### EXERCISE INSTRUCTIONS:
a: According to the lithium ion charger thread, what did the writer of Reply #5 use in the similar project for SLA batteries?
b: List by number every reply in the lithium ion charger thread that contains at least one question mark.

───── SOURCE DOCUMENT

For a simple lithium ion charger could I set one lm317 to output 4.2volts, and have that fed with another lm317 constant current source configuration to allow it to draw say 1/3 amp but max out at the 4.2 volts?

[Reply #1 on:]

With caveats, yes you could.

Caveat: You'd have to take into account the voltage drop through the 2nd (current limiting) LM317, and this is not an absolute constant.

I think it would be much better, and more fun, to do this with with an LM317 and a simple MCU.

[Reply #2 on:]

What would be the simplest way to use an arduino to control it? I guess I would need a digitpot then? Or an rc filter from pwm to a transitor?

[Reply #3 on:]

Most digipots would not have the ability to tolerate the current seen in the voltage divider path.  You could look at generating the reference voltage needed using an external op amp (buffer) fed by a PWM pin through an RC filter.  Something I have been meaning to experiment with but have not tried.

My attempt at using a PWM driven LED coupled to an LDR were less than stellar.

[Reply #4 on:]

Is there any other way to manipulate the adj pin? Or is the voltage divider the only way?

[Reply #5 on:]

Yes, actually there is.  Give me a day or two to dig up the schematic, but I did a similar project for SLA batteries which have a very similar charge curve to Li-ion batteries.  You will just have t change the voltage levels.  I used a PICAXE, but you could just as easily use an AVR or Arduino.

Also, I am assuming a single cell, right?  If not, there are other considerations.

[Reply #6 on:]

Yes, single cell
I hve a few of different sizes so it would be cool to control the voltage and current digitally somehow,
also what's the fastest you would usually charge a cell? I have a rather small cell I tried charging at 2C and nothing bad happened, but I was wondering if there's any drawbacks from charging that fast

[Reply #7 on:]

Have a look at the attached schematic.  This is for lead acid batteries, but could be modified for use with litium-ion or LiFePO4 batteries.

──────────
───── LISTED RECORDS

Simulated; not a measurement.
{"formula": "La4InSbS9", "space_group": "P4_12_12", "property": "relaxed structure and ground state", "method": {"name": "r²SCAN", "program": "dft", "spin_orbit_shift_from": {"band gap": "r²SCAN+SOC", "formation energy": "r²SCAN+SOC"}, "in_general": "The crystal is relaxed with density functional theory in a plane-wave PAW code, using r²SCAN, a meta-GGA functional, with spin. DFT starts from a learned potential's guess (PET-MAD or PET-OMat) where that lies near the starting structure, and from the starting structure too where the guess goes far. A few collinear magnetic orders are tried wherever a moment survives, and the relaxation keeps the starting symmetry unless such an order lowers it. All this is at 0 K, for perfectly ordered crystals, without zero-point energy, spin–orbit coupling, a Hubbard U or long-range dispersion forces."}, "structure": {"cell": {"a": 10.36, "c": 28.413}, "sites": [["La", "8b", 0.0007, 0.2333, 0.1991], ["La", "8b", 0.0101, 0.351, 0.0517], ["La", "8b", 0.0566, 0.7279, 0.9072], ["La", "8b", 0.06, 0.2748, 0.9105], ["In", "8b", 0.0122, 0.7966, 0.0468], ["Sb", "8b", 0.0085, 0.1346, 0.6935], ["S", "4a", 0.1813, 0.1813, 0], ["S", "4a", 0.8095, 0.8095, 0], ["S", "8b", 0.0033, 0.6049, 0.0981], ["S", "8b", 0.0001, 0.4967, 0.717], ["S", "8b", 0.0049, 0.983, 0.103], ["S", "8b", 0.0108, 0.1727, 0.7877], ["S", "8b", 0.0194, 0.8134, 0.8001], ["S", "8b", 0.1744, 0.7017, 0.626], ["S", "8b", 0.1869, 0.2991, 0.1273], ["S", "8b", 0.1941, 0.7982, 0.5049]], "relaxed_in": "r²SCAN", "starting_structure": "a measured one from the Crystallography Open Database", "before_relaxation": {"space_group": "P4_12_12", "cell": {"a": 10.273, "c": 28.312}, "sites": [["La", "8b", 0.003, 0.2319, 0.1991], ["La", "8b", 0.0104, 0.3518, 0.0524], ["La", "8b", 0.0558, 0.729, 0.9082], ["La", "8b", 0.0597, 0.2759, 0.9116], ["In", "8b", 0.0129, 0.7966, 0.0472], ["Sb", "8b", 0.0072, 0.1386, 0.6942], ["S", "4a", 0.1834, 0.1834, 0], ["S", "4a", 0.8107, 0.8107, 0], ["S", "8b", 0.002, 0.6059, 0.0987], ["S", "8b", 0.0032, 0.4964, 0.7182], ["S", "8b", 0.0053, 0.986, 0.1022], ["S", "8b", 0.0075, 0.1763, 0.7883], ["S", "8b", 0.017, 0.8143, 0.8001], ["S", "8b", 0.1757, 0.7026, 0.6264], ["S", "8b", 0.1895, 0.2988, 0.1275], ["S", "8b", 0.194, 0.7945, 0.5035]]}}, "values": {"volume_Å3_per_atom": 25.41, "density_g_per_cm3": 4.71, "formation_energy_eV_per_atom": -1.88, "cohesive_energy_eV_per_atom": 5.03, "band_gap_eV": 2.66, "least_direct_gap_eV": 2.68, "formation_energy_with_spin_orbit_eV_per_atom": -1.879, "band_gap_with_spin_orbit_eV": 2.6, "magnetic_order": "none"}, "measured": ["The calculation began from the structure of COD 4117406 (Zhao et al., Journal of the American Chemical Society, 2012, doi:10.1021/ja2109008)."], "notes_on_the_results": {"notes": ["Relaxed La₄InSbS₉: space group P4_12_12, 120 atoms in the primitive cell, 25.41 Å³ per atom, 4.71 g/cm³", "Neighbours: La1 has 8 S (6 at 2.84 to 2.95 and 2 at 3.55 to 3.61 Å) [1 more S at 3.77 Å]. La2 and La4 have 8 S (6 at 2.85 to 3.00 and 2 at 3.68 to 3.83 Å) [more S from 4.08 Å]. La3 has 8 S (7 at 2.86 to 3.19 and 1 at 3.77 Å). In has 4 S at 2.45 to 2.51 Å [InS₄ tetrahedron, angles 104 to 115°]. Sb has 4 S at 2.45 to 2.85 Å [SbS₄, all to one side, with angles of 80 to 163°]. S1 has 4 La (2 at 2.90 and 2 at 3.00 Å). S2 has 2 In at 2.49 Å (112° apart) and 4 La (2 at 3.61 and 2 at 3.77 Å). S3 has 1 In at 2.46 Å and 3 La (2 at 2.94 and 1 at 2.97 Å). S4, S8 and S9 have 4 La at 2.84 to 2.96 Å. S5 has 1 In at 2.51 Å, 1 Sb at 2.85 Å and 2 La at 2.93 and 2.98 Å. S6 has 2 Sb at 2.47 and 2.71 Å and 3 La (1 at 2.94, 1 at 3.68 and 1 at 3.70 Å). S7 has 1 Sb at 2.45 Å and 3 La (1 at 2.92, 1 at 2.95 and 1 at 3.19 Å). S10 has 1 In at 2.45 Å and 4 La (2 at 2.94 to 3.02 and 2 at 3.55 to 3.83 Å). The shortest La–Sb distance is 3.82 Å and Sb–Sb 3.83 Å.", "Formation energy: −1.880 eV per atom, from double hcp La (space group P6_3/mmc), tetragonal In (space group I4/mmm), rhombohedral Sb (space group R-3m) and orthorhombic S₈ (space group Fddd).", "Magnetism: no moments survive from a start with parallel spins.", "Band gap (r²SCAN): 2.66 eV, indirect, from Γ to M. The least direct gap is 2.68 eV, at Γ.", "Band gap in r²SCAN, with spin–orbit coupling: 2.60 eV, against 2.66 eV without it. With it the least direct gap is 2.62 eV.", "In r²SCAN the coupling raises the formation energy by 0.001 eV per atom, to −1.879."]}, "run_times": {"this_calculation": ["The learned potential PET-MAD, first guess at the structure, which DFT may not use (120 atoms): 14 s on 4 vCPUs (Intel Xeon).", "r²SCAN single point, 3 runs (120 atoms): from 38 s (4 k-points) to 3.3 min (9 k-points, spin-polarised) on 16 vCPUs (AMD EPYC), summing to 5.4 min.", "r²SCAN relaxation (120 atoms, 9 k-points, 7 steps): 2.5 min on 16 vCPUs (AMD EPYC).", "r²SCAN single point with band energies, 3 runs (120 atoms, 9 k-points): from 2.8 min (bands at 12 k-points) to 9.7 min (bands at 17 k-points) on 16 vCPUs, summing to 17 min.", "r²SCAN+SOC single point with band energies (120 atoms, 4 k-points, bands at 10 k-points): 13 min on 16 vCPUs (AMD EPYC).", "Together these used 9.9 vCPU-hours."]}}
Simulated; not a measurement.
{"formula": "Rb3KCr2Cl9", "space_group": "P-3m1", "property": "refractive index and optical absorption", "method": {"name": "r²SCAN+U+rVV10 by independent particles, moved to HSE06's gap, without excitons, local fields, phonons or spin–orbit coupling", "program": "dft", "known_error": "We have no test on magnets, and in our tests on 54 other crystals with direct gaps over 1.2 eV, it missed the refractive index measured below the gap by 3% on average."}, "notes": ["In a magnet one shift for all transitions is crude, and those within an ion's own shell, which colour many such crystals, are missing. Its magnetic order, with its orbitals, has less symmetry than the given structure, and so adds to any difference between polarisations. Domains, or warmth, would average that part out.", "HSE06 can hold up moments and open a false gap in a compound that is really a metal, as many with one d electron or a mixed valence are.", "The onsets share the error of HSE06's gap. In our tests on 44 magnetic insulators of 3d metals, HSE06 missed the measured gap, mostly an edge of absorption, by 0.7 eV on average, and was usually too wide.", "The remaining notes are on the crystal's structure and ground state.", "In our tests on five chlorides and bromides, the gap in r²SCAN with a U was up to 1.5 eV too narrow.", "r²SCAN+U+rVV10 can choose the wrong magnetic order, or give one to a crystal that really has none."], "caution": "Some of these results are doubtful; see the notes after them.", "values": {"refractive_index_at_long_wavelengths": 2.47, "electronic_permittivity": 6.09, "refractive_index_at_589_nm": 1.47, "refractive_index_at_589_nm_by_polarisation": {"across c": 1.49, "along c": 1.42}, "birefringence_at_long_wavelengths": 1.385, "birefringence_at_589_nm": 0.812, "abbe_number": null, "onset_of_direct_absorption_at_1_per_μm_eV": 0.56, "onset_above_band_gap_eV": 0.01, "onset_of_direct_absorption_at_10_per_μm_eV": 0.69, "direct_absorption_at_589_nm_per_μm": 0.85, "efficiency_of_an_ideal_solar_cell_0.5_μm_thick_by_direct_absorption_percent": 14.4}, "structure": {"cell": {"a": 7.09, "c": 9.46}, "sites": [["Rb", "1a", 0, 0, 0], ["Rb", "2d", "1/3", "2/3", 0.3003], ["K", "1b", 0, 0, 0.5], ["Cr", "2d", "1/3", "2/3", 0.848], ["Cl", "3e", 0.5, 0, 0], ["Cl", "6i", 0.1747, 0.8253, 0.7083]], "relaxed_in": "r²SCAN+U+rVV10 (U = 1 eV on Cr)", "starting_structure": "a calculated one from the Alexandria database"}, "ground_state": {"method": "r²SCAN+U+rVV10", "program": "dft", "energy_above_hull_meV_per_atom": 48, "magnetic_order": "ferromagnetic", "kind_of_order_is_decided_in_this_method": false}, "notes_on_the_results": {"notes": ["Every transition is moved up by 0.23 eV, which makes the least direct gap 0.55 eV, as in HSE06. That is also its band gap.", "The transition across r²SCAN+U+rVV10's least direct gap, at L, is weak: its Kane energy 2|p|²/m is 0.54 eV, as a mean over polarisations (0.66 across c and 0.29 along c). No transition at that point up to 3.0 eV higher has a mean Kane energy of 1 eV.", "Some polarisation reaches 1 per μm at 0.55 eV, and at 0.77 eV all of them do, a spread of 0.22 eV. By axis, it is first reached at 0.56 eV across c and 0.58 eV along c.", "Up to 8 eV, the mean ε₂, smoothed by 0.1 eV, has peaks of 8.5 at 0.8 eV, 2.1 at 1.3 eV, 0.62 at 3.5 eV and 2.9 at 5.9 eV.", "Light of 589 nm lies above the direct gap, so the index there is the real part of a complex one, which we haven't tested and which can change fast with the wavelength. The mean index rises by 0.2993 from 656 to 486 nm, for an Abbe number of 1.6, which doesn't count, since the crystal absorbs at or near those wavelengths.", "Sunlight (AM1.5G) offers 65.0 mA/cm² above the band gap of 0.55 eV, of which a film 500 nm thick on a mirror, with no reflection at its front, absorbs 55.8. With only the radiative loss of a perfect absorber with that gap, a film's efficiency would be 14.4%.", "The order of its spins splits polarisations that the given structure makes alike, so the spread of the onsets is unsure, and the birefringence may owe something to that order.", "Where absorption is strong near so narrow a direct gap, a small error in that gap changes the index greatly, even at long wavelengths. So the index, the permittivity and any birefringence may be far off.", "The remaining notes are on the crystal's structure and ground state.", "The magnetic order is undecided, since the lowest states are too close to rank with confidence.", "In its magnetic order, a distortion strains the crystal by up to 1.2% and shifts atoms by up to 0.04 Å, which is averaged out in the structure that is given."]}, "run_times": {"this_property": ["HSE06 single point with band energies (15 atoms, 18 k-points, bands at 6 k-points, spin-polarised): 46 s on 16 vCPUs (Intel Xeon).", "PBEsol+U single point (15 atoms, 9 k-points, spin-polarised): 8 s on 4 vCPUs (Intel Xeon).", "HSE06 single point (15 atoms, 18 k-points, spin-polarised): 23 s on 16 vCPUs (AMD EPYC).", "r²SCAN+U+rVV10 single point with independent-particle optics (15 atoms, 96 k-points, 24-point k-mesh for the optics, 151 bands, k·p interpolation between the k-points, spin-polarised): 94 s on 16 vCPUs (Intel Xeon).", "r²SCAN+U+rVV10 single point with independent-particle optics (15 atoms, 96 k-points, 1 k-point for the optics, 30 empty bands, spin-polarised): 65 s on 16 vCPUs (Intel Xeon).", "Together these used 61 vCPU-minutes."]}}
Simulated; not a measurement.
{"formula": "C10H8F2O2", "space_group": "P-1", "property": "electric field gradients and quadrupole couplings", "method": {"name": "r²SCAN+rVV10", "program": "dft", "known_error": "In our tests on 74 crystals, 83 quadrupole couplings of various elements lay typically 10% from the measured ones, and within 25% four times in five, though small ones can be far off."}, "notes": ["The gradients are for atoms at rest. Vzz is the tensor's principal value of largest size. A coupling is the size of eQVzz/h, for the isotope's tabulated quadrupole moment Q (Stone, IAEA, INDC(NDS)-0833, 2021). A site's number counts its element's sites in the structure's order.", "Our tests had no ²H. Where water or a CH₃, NH₃ or NH₄ group turns, a measured coupling is an average, and can be far smaller.", "The remaining notes are on the crystal's structure and ground state.", "In a crystal of molecules, the gap in r²SCAN+rVV10 was typically 35 to 45% narrower than by G₀W₀ in our tests."], "caution": "Some of these results are doubtful; see the notes after them.", "values": {"sites": {"C1": {"Vzz_1e21_V_per_m2": 0.9, "asymmetry": 0.8}, "C2": {"Vzz_1e21_V_per_m2": 0.34, "asymmetry": 0.83}, "C3": {"Vzz_1e21_V_per_m2": -0.73, "asymmetry": 0.76}, "C4": {"Vzz_1e21_V_per_m2": 4.85, "asymmetry": 0.06}, "C5": {"Vzz_1e21_V_per_m2": -3.56, "asymmetry": 0.94}, "C6": {"Vzz_1e21_V_per_m2": 4.9, "asymmetry": 0.09}, "C7": {"Vzz_1e21_V_per_m2": -0.64, "asymmetry": 0.16}, "C8": {"Vzz_1e21_V_per_m2": -0.8, "asymmetry": 0.29}, "C9": {"Vzz_1e21_V_per_m2": -0.63, "asymmetry": 0.46}, "C10": {"Vzz_1e21_V_per_m2": 5.0, "asymmetry": 0.1}, "H1": {"Vzz_1e21_V_per_m2": 2.86, "asymmetry": 0.02, "isotope": "2H", "quadrupole_coupling_size_MHz": 0.198, "highest_NQR_line_MHz": 0.149}, "H2": {"Vzz_1e21_V_per_m2": 2.93, "asymmetry": 0.01, "isotope": "2H", "quadrupole_coupling_size_MHz": 0.202, "highest_NQR_line_MHz": 0.152}, "H3": {"Vzz_1e21_V_per_m2": 2.88, "asymmetry": 0.01, "isotope": "2H", "quadrupole_coupling_size_MHz": 0.199, "highest_NQR_line_MHz": 0.149}, "H4": {"Vzz_1e21_V_per_m2": 2.85, "asymmetry": 0.01, "isotope": "2H", "quadrupole_coupling_size_MHz": 0.197, "highest_NQR_line_MHz": 0.148}, "H5": {"Vzz_1e21_V_per_m2": 2.8, "asymmetry": 0.01, "isotope": "2H", "quadrupole_coupling_size_MHz": 0.194, "highest_NQR_line_MHz": 0.146}, "H6": {"Vzz_1e21_V_per_m2": 2.76, "asymmetry": 0.09, "isotope": "2H", "quadrupole_coupling_size_MHz": 0.191, "highest_NQR_line_MHz": 0.147}, "H7": {"Vzz_1e21_V_per_m2": 2.67, "asymmetry": 0.09, "isotope": "2H", "quadrupole_coupling_size_MHz": 0.185, "highest_NQR_line_MHz": 0.143}, "H8": {"Vzz_1e21_V_per_m2": 2.78, "asymmetry": 0.09, "isotope": "2H", "quadrupole_coupling_size_MHz": 0.192, "highest_NQR_line_MHz": 0.148}, "O1": {"Vzz_1e21_V_per_m2": -14.6, "asymmetry": 0.04, "Vzz_axis": "at 89° to its shortest bond (to C)", "isotope": "17O", "quadrupole_coupling_size_MHz": 9.06, "highest_NQR_line_MHz": 2.72}, "O2": {"Vzz_1e21_V_per_m2": 15.6, "asymmetry": 0.42, "Vzz_axis": "at 35° to its shortest bond (to C)", "isotope": "17O", "quadrupole_coupling_size_MHz": 9.68, "highest_NQR_line_MHz": 2.81}, "F1": {"Vzz_1e21_V_per_m2": 27.1, "asymmetry": 0.02}, "F2": {"Vzz_1e21_V_per_m2": 27.1, "asymmetry": 0.03}}}, "structure": {"cell": {"a": 5.961, "b": 6.273, "c": 10.493, "alpha": 93.58, "beta": 101.73, "gamma": 92.96}, "sites": [["C", "2i", 0.0369, 0.4262, 0.287], ["C", "2i", 0.0241, 0.2336, 0.1802], ["C", "2i", 0.0595, 0.9227, 0.7254], ["C", "2i", 0.0427, 0.7325, 0.621], ["C", "2i", 0.0862, 0.7522, 0.9577], ["C", "2i", 0.2131, 0.2236, 0.4352], ["C", "2i", 0.1975, 0.0334, 0.3308], ["C", "2i", 0.2939, 0.3826, 0.3429], ["C", "2i", 0.2791, 0.1918, 0.2368], ["C", "2i", 0.4372, 0.6902, 0.0961], ["H", "2i", 0.0282, 0.4183, 0.7335], ["H", "2i", 0.2003, 0.0435, 0.7544], ["H", "2i", 0.2594, 0.8766, 0.3504], ["H", "2i", 0.4331, 0.5054, 0.3706], ["H", "2i", 0.4078, 0.1635, 0.1786], ["H", "2i", 0.3812, 0.53, 0.1165], ["H", "2i", 0.3832, 0.3032, 0.9109], ["H", "2i", 0.4072, 0.8061, 0.1713], ["O", "2i", 0.0111, 0.2522, 0.9512], ["O", "2i", 0.3132, 0.7384, 0.9697], ["F", "2i", 0.2034, 0.6933, 0.5482], ["F", "2i", 0.3073, 0.2146, 0.5645]], "relaxed_in": "r²SCAN+rVV10", "starting_structure": "a measured one from the Crystallography Open Database"}, "ground_state": {"method": "r²SCAN+rVV10", "program": "dft", "energy_above_hull_meV_per_atom": 505, "magnetic_order": "none"}, "notes_on_the_results": {"notes": ["By Löwdin's projections, O1's p orbital along the axis of Vzz holds 1.82 electrons, and the two across it 1.48 each on average; O2's p orbital along the axis of Vzz holds 1.27 electrons, and the two across it 1.71 each on average. These counts move charge from anions to cations, so they compare only between sites with like neighbours, and to about 0.03 electron. In our tests such counts followed large changes of a gradient, but not always those of about 10%.", "Where the asymmetry is near 1, Vzz's sign and axis say little.", "The remaining notes are on the crystal's structure and ground state.", "Its volume ends 7% smaller than in the measured structure from which it began. The calculation leaves out thermal and zero-point expansion."]}, "run_times": {"this_property": ["r²SCAN+rVV10 single point with electric field gradients (44 atoms, 108 k-points): 19 s on 16 vCPUs (AMD EPYC).", "r²SCAN+rVV10 single point (44 atoms, 108 k-points): 24 s on 16 vCPUs (AMD EPYC).", "Together these used 11 vCPU-minutes."]}}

──────────

### RESULTS OF THE EXERCISE:
a: The writer used a PICAXE.

b: Reply #2, Reply #4, Reply #5 and Reply #6.